The Manitoba Government and nine community partners are equipping about 2,500 low-income and new Canadian youth with skills and support to succeed in high school and continue their studies in college or university this year through the Bright Futures program, Children and Youth Opportunities Minister Kevin Chief announced today. 

“I want every young person in this province to have the opportunity to be the best they can be at school and in their communities,” said Chief.  “The partners we have in Bright Futures aren’t afraid to be adaptive and create programs that are showing staggering academic outcomes.”  

One partner, Peaceful Village, provides refugee students tutoring in their first language along with access to cultural and recreational activities.  The program has demonstrated success in improving students’ understanding of math, chemistry and other school subjects.  The graduation rate for youth who participate in the program was 96 per cent last year.

“The teachers and community volunteers who prepare exciting learning activities are invaluable to helping students build their academic and English skills,” said Daniel Swaka, director, Peaceful Village.  “And through this partnership, we also provide social and emotional support as students adjust to their new lives in Canada.”

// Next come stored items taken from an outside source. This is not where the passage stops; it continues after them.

Relaxed structures from a DFT study of Ag on Si's site in Si (Fd-3m)

They can include metastable forms and reference structures, such as a clean host or a free molecule. Learned potentials proposed many of the starting structures, and made any amorphous part.

A periodic cell (AgSi127, atomic moments summing to 0.4 μB), relaxed in r2SCAN:
128
Lattice="10.8887 -10.8887 0 10.8887 0 10.8887 0 -10.8887 10.8887" pbc="T T T"
Si 7.505 -6.144 2.035
Si 4.747 -3.382 2.035
Si 10.191 -8.869 2.114
Si 2.045 -0.673 2.114
Si 11.547 -12.928 3.4
Si 8.832 -10.236 3.41
Si 6.128 -7.489 3.392
Si 3.4 -4.758 3.391
Si 10.2 -11.577 4.782
Si 7.48 -8.85 4.759
Si 12.939 -8.841 4.78
Si 4.763 -6.124 4.752
Si 10.213 -6.127 4.751
Si 2.039 -3.403 4.755
Si 7.49 -3.402 4.752
Si 4.769 -0.676 4.756
Si 11.574 -15.647 6.117
Si 8.842 -12.938 6.139
Si 14.292 -12.929 6.106
Si 6.131 -10.206 6.116
Si 11.569 -10.209 6.125
Si 3.405 -7.484 6.117
Si 8.849 -7.487 6.107
Si 6.126 -4.763 6.108
Si 10.213 -14.298 7.486
Si 7.482 -11.566 7.485
Si 12.935 -11.572 7.478
Si 4.782 -8.842 7.465
Si 10.206 -8.843 7.478
Si 15.658 -8.848 7.485
Si 2.046 -6.115 7.471
Si 7.489 -6.125 7.474
Si 12.929 -6.117 7.487
Si 4.763 -3.402 7.473
Si 10.205 -3.405 7.478
Si 7.476 -0.685 7.471
Si 11.611 -18.372 8.844
Si 14.297 -15.651 8.84
Si 6.124 -12.926 8.85
Si 11.572 -12.929 8.842
Si 17.012 -12.935 8.84
Si 3.421 -10.169 8.832
Si 8.85 -10.206 8.842
Si 14.291 -10.209 8.842
Si 6.129 -7.481 8.839
Si 11.569 -7.486 8.842
Si 8.844 -4.764 8.841
Si 8.854 -15.659 8.851
Si 10.236 -17.02 10.198
Si 7.494 -14.287 10.204
Si 12.935 -14.289 10.201
Si 10.21 -11.568 10.203
Si 15.65 -11.573 10.2
Si 4.766 -11.542 10.195
Si 18.372 -8.868 10.198
Si 2.154 -8.758 10.198
Si 7.491 -8.842 10.201
Si 12.931 -8.847 10.203
Si 4.795 -6.096 10.202
Si 10.206 -6.125 10.201
Si 15.648 -6.127 10.205
Si 7.458 -3.43 10.203
Si 12.909 -3.397 10.202
Si 10.093 -0.771 10.213
Ag 11.576 -21.09 11.438
Si 8.889 -18.42 11.535
Si 14.35 -18.322 11.549
Si 3.364 -12.883 11.535
Si 6.126 -15.652 11.551
Si 11.578 -15.65 11.568
Si 17.015 -15.652 11.559
Si 19.676 -12.985 11.562
Si 8.852 -12.928 11.57
Si 14.293 -12.932 11.569
Si 6.131 -10.2 11.568
Si 11.57 -10.208 11.567
Si 17.008 -10.216 11.569
Si 8.848 -7.483 11.569
Si 14.289 -7.487 11.57
Si 11.562 -4.767 11.569
Si 12.948 -17.01 12.917
Si 10.215 -14.29 12.924
Si 15.655 -14.297 12.925
Si 7.49 -11.563 12.925
Si 12.931 -11.569 12.928
Si 18.358 -11.587 12.926
Si 15.651 -8.85 12.926
Si 4.777 -8.827 12.92
Si 10.21 -8.846 12.928
Si 7.485 -6.119 12.925
Si 12.927 -6.124 12.925
Si 10.194 -3.409 12.923
Si 14.3 -21.068 14.289
Si 11.594 -18.386 14.278
Si 17.024 -18.37 14.297
Si 8.853 -15.657 14.278
Si 19.736 -15.659 14.297
Si 14.292 -15.649 14.295
Si 6.124 -12.925 14.28
Si 11.572 -12.93 14.291
Si 17.001 -12.935 14.299
Si 8.849 -10.206 14.292
Si 14.292 -10.209 14.292
Si 11.569 -7.484 14.292
Si 10.213 -11.565 15.649
Si 12.929 -8.848 15.649
Si 15.655 -17.012 15.655
Si 12.933 -14.287 15.657
Si 18.374 -14.292 15.654
Si 15.648 -11.569 15.66
Si 7.493 -8.845 15.658
Si 10.21 -6.128 15.659
Si 17.011 -21.096 17.006
Si 14.297 -18.367 17.025
Si 19.748 -18.384 17.03
Si 11.57 -15.656 17.007
Si 17.015 -15.652 17.018
Si 8.848 -12.929 17.005
Si 14.281 -12.921 17.03
Si 11.571 -10.207 17.017
Si 18.379 -17.016 18.377
Si 15.652 -14.287 18.377
Si 12.924 -11.551 18.398
Si 10.225 -8.856 18.399
Si 19.728 -21.123 19.728
Si 17.016 -18.376 19.738
Si 14.288 -15.645 19.739
Si 11.543 -12.922 19.742

A periodic cell (AgSi127, charge -1), relaxed in r2SCAN:
128
Lattice="10.8887 -10.8887 0 10.8887 0 10.8887 0 -10.8887 10.8887" pbc="T T T"
Si 7.485 -6.131 2.029
Si 4.774 -3.403 2.035
Si 10.155 -8.868 2.074
Si 2.106 -0.663 2.124
Si 11.609 -12.913 3.416
Si 8.832 -10.212 3.427
Si 6.131 -7.489 3.401
Si 3.405 -4.752 3.404
Si 10.217 -11.572 4.768
Si 7.481 -8.85 4.776
Si 12.938 -8.855 4.768
Si 4.765 -6.123 4.757
Si 10.22 -6.141 4.761
Si 2.037 -3.402 4.775
Si 7.494 -3.412 4.755
Si 4.788 -0.678 4.791
Si 11.574 -15.651 6.123
Si 8.855 -12.928 6.133
Si 14.297 -12.932 6.131
Si 6.129 -10.214 6.12
Si 11.572 -10.208 6.134
Si 3.406 -7.485 6.123
Si 8.851 -7.488 6.127
Si 6.128 -4.765 6.124
Si 10.21 -14.299 7.493
Si 7.487 -11.57 7.492
Si 12.933 -11.572 7.493
Si 4.782 -8.85 7.467
Si 10.211 -8.845 7.494
Si 15.651 -8.843 7.489
Si 2.032 -6.123 7.473
Si 7.492 -6.121 7.488
Si 12.93 -6.11 7.497
Si 4.762 -3.41 7.492
Si 10.217 -3.393 7.485
Si 7.461 -0.676 7.457
Si 11.582 -18.387 8.83
Si 14.29 -15.67 8.845
Si 17.017 -12.93 8.842
Si 3.425 -10.206 8.819
Si 6.126 -7.486 8.843
Si 8.851 -4.75 8.845
Si 8.856 -15.667 8.858
Si 6.123 -12.926 8.859
Si 11.573 -12.937 8.853
Si 8.847 -10.206 8.853
Si 14.293 -10.208 8.852
Si 11.568 -7.477 8.854
Si 2.068 -8.854 10.126
Si 10.135 -0.623 10.12
Si 10.216 -17.044 10.211
Si 7.489 -14.297 10.21
Si 12.933 -14.305 10.209
Si 4.754 -11.567 10.218
Si 10.211 -11.571 10.21
Si 15.656 -11.573 10.209
Si 7.485 -8.843 10.211
Si 12.93 -8.844 10.21
Si 18.37 -8.844 10.202
Si 4.761 -6.138 10.213
Si 10.21 -6.109 10.212
Si 15.643 -6.109 10.21
Si 7.494 -3.389 10.212
Si 12.923 -3.353 10.229
Ag 11.593 -21.136 11.569
Si 8.85 -18.397 11.585
Si 14.271 -18.416 11.552
Si 6.129 -15.654 11.575
Si 11.57 -15.671 11.567
Si 17.014 -15.65 11.563
Si 3.405 -12.906 11.616
Si 8.85 -12.933 11.571
Si 14.294 -12.938 11.567
Si 19.755 -12.886 11.551
Si 6.123 -10.206 11.57
Si 11.57 -10.207 11.572
Si 17.015 -10.207 11.568
Si 8.846 -7.475 11.568
Si 14.289 -7.479 11.572
Si 11.569 -4.741 11.57
Si 12.924 -17.045 12.922
Si 10.213 -14.302 12.927
Si 15.651 -14.301 12.932
Si 7.486 -11.569 12.929
Si 12.933 -11.574 12.928
Si 18.375 -11.566 12.932
Si 4.757 -8.856 12.937
Si 10.207 -8.84 12.928
Si 15.652 -8.846 12.928
Si 7.49 -6.11 12.932
Si 12.929 -6.111 12.929
Si 10.227 -3.356 12.926
Si 14.334 -21.116 14.339
Si 11.561 -18.414 14.278
Si 17.011 -18.368 14.282
Si 8.854 -15.671 14.286
Si 14.285 -15.673 14.281
Si 19.746 -15.621 14.276
Si 6.128 -12.931 14.296
Si 11.57 -12.935 14.289
Si 17.014 -12.934 14.287
Si 8.848 -10.206 14.289
Si 14.291 -10.208 14.289
Si 11.57 -7.477 14.288
Si 12.934 -14.301 15.645
Si 10.207 -11.571 15.648
Si 15.654 -11.573 15.649
Si 7.482 -8.84 15.644
Si 12.931 -8.842 15.648
Si 10.206 -6.106 15.64
Si 15.653 -17.014 15.658
Si 18.377 -14.286 15.658
Si 17.015 -21.089 17.011
Si 14.284 -18.369 17.021
Si 19.736 -18.363 16.997
Si 11.568 -15.651 17.01
Si 17.013 -15.648 17.019
Si 8.845 -12.931 17.011
Si 14.288 -12.932 17.006
Si 11.568 -10.205 17.005
Si 18.376 -17.014 18.376
Si 15.65 -14.283 18.38
Si 12.934 -11.564 18.364
Si 10.201 -8.839 18.355
Si 19.689 -21.087 19.679
Si 17.005 -18.366 19.741
Si 11.555 -12.889 19.743
Si 14.275 -15.621 19.753

A periodic cell (Si128), relaxed in r2SCAN:
128
Lattice="10.8887 -10.8887 0 10.8887 0 10.8887 0 -10.8887 10.8887" pbc="T T T"
Si 10.208 -8.847 2.042
Si 7.486 -6.125 2.042
Si 4.764 -3.403 2.042
Si 2.042 -0.681 2.042
Si 11.569 -12.93 3.403
Si 8.847 -10.208 3.403
Si 6.125 -7.486 3.403
Si 3.402 -4.764 3.403
Si 10.208 -11.569 4.764
Si 7.486 -8.847 4.764
Si 12.93 -8.847 4.764
Si 4.764 -6.125 4.764
Si 10.208 -6.125 4.764
Si 2.042 -3.403 4.764
Si 7.486 -3.403 4.764
Si 4.764 -0.68 4.764
Si 11.569 -15.653 6.125
Si 8.847 -12.93 6.125
Si 14.292 -12.93 6.125
Si 6.125 -10.208 6.125
Si 11.569 -10.208 6.124
Si 3.402 -7.486 6.125
Si 8.847 -7.486 6.125
Si 6.125 -4.764 6.124
Si 10.208 -14.292 7.486
Si 7.486 -11.569 7.486
Si 12.931 -11.569 7.486
Si 4.764 -8.847 7.486
Si 10.208 -8.847 7.486
Si 15.652 -8.847 7.486
Si 2.042 -6.125 7.486
Si 7.486 -6.125 7.486
Si 12.93 -6.125 7.486
Si 4.764 -3.403 7.486
Si 10.208 -3.403 7.486
Si 7.486 -0.681 7.486
Si 11.569 -18.375 8.847
Si 8.847 -15.653 8.847
Si 14.291 -15.652 8.847
Si 6.125 -12.93 8.847
Si 11.569 -12.93 8.847
Si 17.013 -12.93 8.847
Si 3.402 -10.208 8.847
Si 8.847 -10.208 8.847
Si 14.291 -10.208 8.847
Si 6.125 -7.486 8.847
Si 11.569 -7.486 8.847
Si 8.847 -4.764 8.847
Si 10.208 -17.014 10.209
Si 7.486 -14.292 10.209
Si 12.931 -14.291 10.208
Si 4.764 -11.569 10.209
Si 10.209 -11.569 10.208
Si 15.652 -11.569 10.209
Si 2.042 -8.847 10.209
Si 7.486 -8.847 10.208
Si 12.93 -8.847 10.209
Si 18.375 -8.847 10.208
Si 4.764 -6.125 10.208
Si 10.208 -6.125 10.209
Si 15.653 -6.125 10.208
Si 7.486 -3.403 10.209
Si 12.931 -3.403 10.208
Si 10.209 -0.68 10.208
Si 11.569 -21.097 11.569
Si 8.847 -18.375 11.569
Si 14.291 -18.374 11.569
Si 6.125 -15.653 11.569
Si 11.569 -15.652 11.569
Si 17.013 -15.653 11.569
Si 3.402 -12.93 11.569
Si 8.847 -12.93 11.569
Si 14.291 -12.93 11.569
Si 19.736 -12.93 11.569
Si 6.125 -10.208 11.569
Si 11.569 -10.208 11.569
Si 17.013 -10.208 11.569
Si 8.847 -7.486 11.569
Si 14.291 -7.486 11.569
Si 11.569 -4.764 11.569
Si 12.931 -17.013 12.93
Si 10.208 -14.291 12.93
Si 15.652 -14.292 12.931
Si 7.486 -11.569 12.93
Si 12.93 -11.57 12.931
Si 18.375 -11.569 12.93
Si 4.764 -8.847 12.93
Si 10.208 -8.847 12.931
Si 15.653 -8.847 12.93
Si 7.486 -6.125 12.931
Si 12.931 -6.125 12.93
Si 10.208 -3.403 12.93
Si 14.291 -21.096 14.291
Si 11.569 -18.374 14.291
Si 17.013 -18.375 14.292
Si 8.847 -15.652 14.291
Si 14.291 -15.652 14.292
Si 19.736 -15.652 14.291
Si 6.125 -12.93 14.291
Si 11.569 -12.93 14.292
Si 17.014 -12.93 14.291
Si 8.847 -10.208 14.292
Si 14.291 -10.208 14.291
Si 11.569 -7.486 14.291
Si 15.653 -17.014 15.653
Si 12.93 -14.292 15.653
Si 18.375 -14.291 15.652
Si 10.208 -11.569 15.653
Si 15.653 -11.569 15.652
Si 7.486 -8.847 15.653
Si 12.931 -8.847 15.652
Si 10.208 -6.125 15.652
Si 17.013 -21.097 17.014
Si 14.291 -18.375 17.014
Si 19.736 -18.374 17.013
Si 11.569 -15.653 17.014
Si 17.014 -15.652 17.013
Si 8.847 -12.93 17.014
Si 14.291 -12.93 17.013
Si 11.569 -10.208 17.013
Si 18.375 -17.013 18.374
Si 15.653 -14.291 18.374
Si 12.931 -11.569 18.374
Si 10.208 -8.847 18.374
Si 19.736 -21.097 19.735
Si 17.014 -18.374 19.735
Si 14.291 -15.652 19.735
Si 11.57 -12.93 19.735

A periodic cell (AgSi127, charge +1), relaxed in r2SCAN:
128
Lattice="10.8887 -10.8887 0 10.8887 0 10.8887 0 -10.8887 10.8887" pbc="T T T"
Si 7.473 -6.112 2.043
Si 4.772 -3.408 2.044
Si 10.139 -8.779 2.109
Si 2.114 -0.742 2.089
Si 11.557 -12.93 3.396
Si 8.834 -10.217 3.408
Si 6.121 -7.489 3.394
Si 3.397 -4.764 3.393
Si 10.209 -11.565 4.763
Si 7.477 -8.837 4.769
Si 12.928 -8.846 4.764
Si 4.764 -6.122 4.759
Si 10.199 -6.115 4.769
Si 2.049 -3.403 4.761
Si 7.485 -3.402 4.759
Si 4.768 -0.686 4.763
Si 11.564 -15.649 6.119
Si 8.848 -12.933 6.12
Si 14.287 -12.924 6.122
Si 6.126 -10.217 6.12
Si 11.569 -10.207 6.123
Si 3.401 -7.487 6.121
Si 8.85 -7.488 6.124
Si 6.124 -4.762 6.121
Si 10.211 -14.288 7.484
Si 7.492 -11.568 7.482
Si 12.928 -11.566 7.486
Si 4.777 -8.837 7.472
Si 10.21 -8.848 7.485
Si 15.65 -8.848 7.484
Si 2.049 -6.115 7.475
Si 7.486 -6.122 7.481
Si 12.93 -6.129 7.483
Si 4.763 -3.401 7.481
Si 10.199 -3.413 7.472
Si 7.476 -0.686 7.474
Si 11.566 -18.372 8.844
Si 8.852 -15.653 8.845
Si 14.288 -15.648 8.846
Si 6.132 -12.932 8.842
Si 11.571 -12.93 8.845
Si 17.009 -12.924 8.845
Si 3.419 -10.221 8.834
Si 8.85 -10.208 8.844
Si 14.291 -10.209 8.845
Si 6.131 -7.488 8.846
Si 11.57 -7.487 8.845
Si 8.851 -4.767 8.846
Si 2.132 -8.78 10.141
Si 10.138 -0.762 10.138
Si 10.214 -17.009 10.211
Si 7.493 -14.289 10.204
Si 12.931 -14.286 10.208
Si 4.781 -11.565 10.206
Si 10.212 -11.566 10.204
Si 15.646 -11.569 10.209
Si 18.369 -8.851 10.21
Si 7.495 -8.845 10.206
Si 12.928 -8.85 10.205
Si 4.778 -6.111 10.191
Si 10.208 -6.131 10.206
Si 15.651 -6.129 10.205
Si 7.473 -3.413 10.191
Si 12.928 -3.413 10.206
Ag 11.554 -21.081 11.547
Si 3.415 -12.938 11.548
Si 8.837 -18.364 11.562
Si 14.31 -18.359 11.58
Si 17.014 -15.651 11.579
Si 6.123 -15.649 11.555
Si 11.573 -15.647 11.568
Si 8.852 -12.927 11.564
Si 14.292 -12.93 11.572
Si 19.721 -12.945 11.578
Si 6.136 -10.204 11.566
Si 11.57 -10.208 11.569
Si 17.008 -10.21 11.567
Si 8.848 -7.485 11.572
Si 14.289 -7.489 11.565
Si 11.567 -4.771 11.566
Si 12.932 -17.005 12.926
Si 10.213 -14.285 12.926
Si 15.652 -14.29 12.931
Si 7.496 -11.565 12.926
Si 12.931 -11.567 12.929
Si 18.365 -11.569 12.926
Si 4.779 -8.844 12.926
Si 10.21 -8.846 12.929
Si 15.646 -8.85 12.926
Si 7.489 -6.124 12.931
Si 12.927 -6.13 12.925
Si 10.208 -3.412 12.924
Si 14.299 -21.08 14.288
Si 11.578 -18.362 14.296
Si 17.02 -18.372 14.294
Si 14.294 -15.651 14.292
Si 19.736 -15.654 14.293
Si 8.851 -15.648 14.283
Si 6.128 -12.923 14.282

The influence of the program is extended by encouraging the students’ families and caregivers to get involved in activities like community kitchens, family English language classes and family gardens.  Students are also able to earn up to up to $1,000 per year for post-secondary education.

Now in its sixth year, the province is increasing funding to more than $4 million for Bright Futures partners.  Other partnerships provide programs that range from money-management training to career exploration, cultural exchanges, and university and college campus day camps.

To get involved and for more information on Bright Futures programs, visit: www.gov.mb.ca/cyo/MobilePages/youth/leadership/brightfutures.html.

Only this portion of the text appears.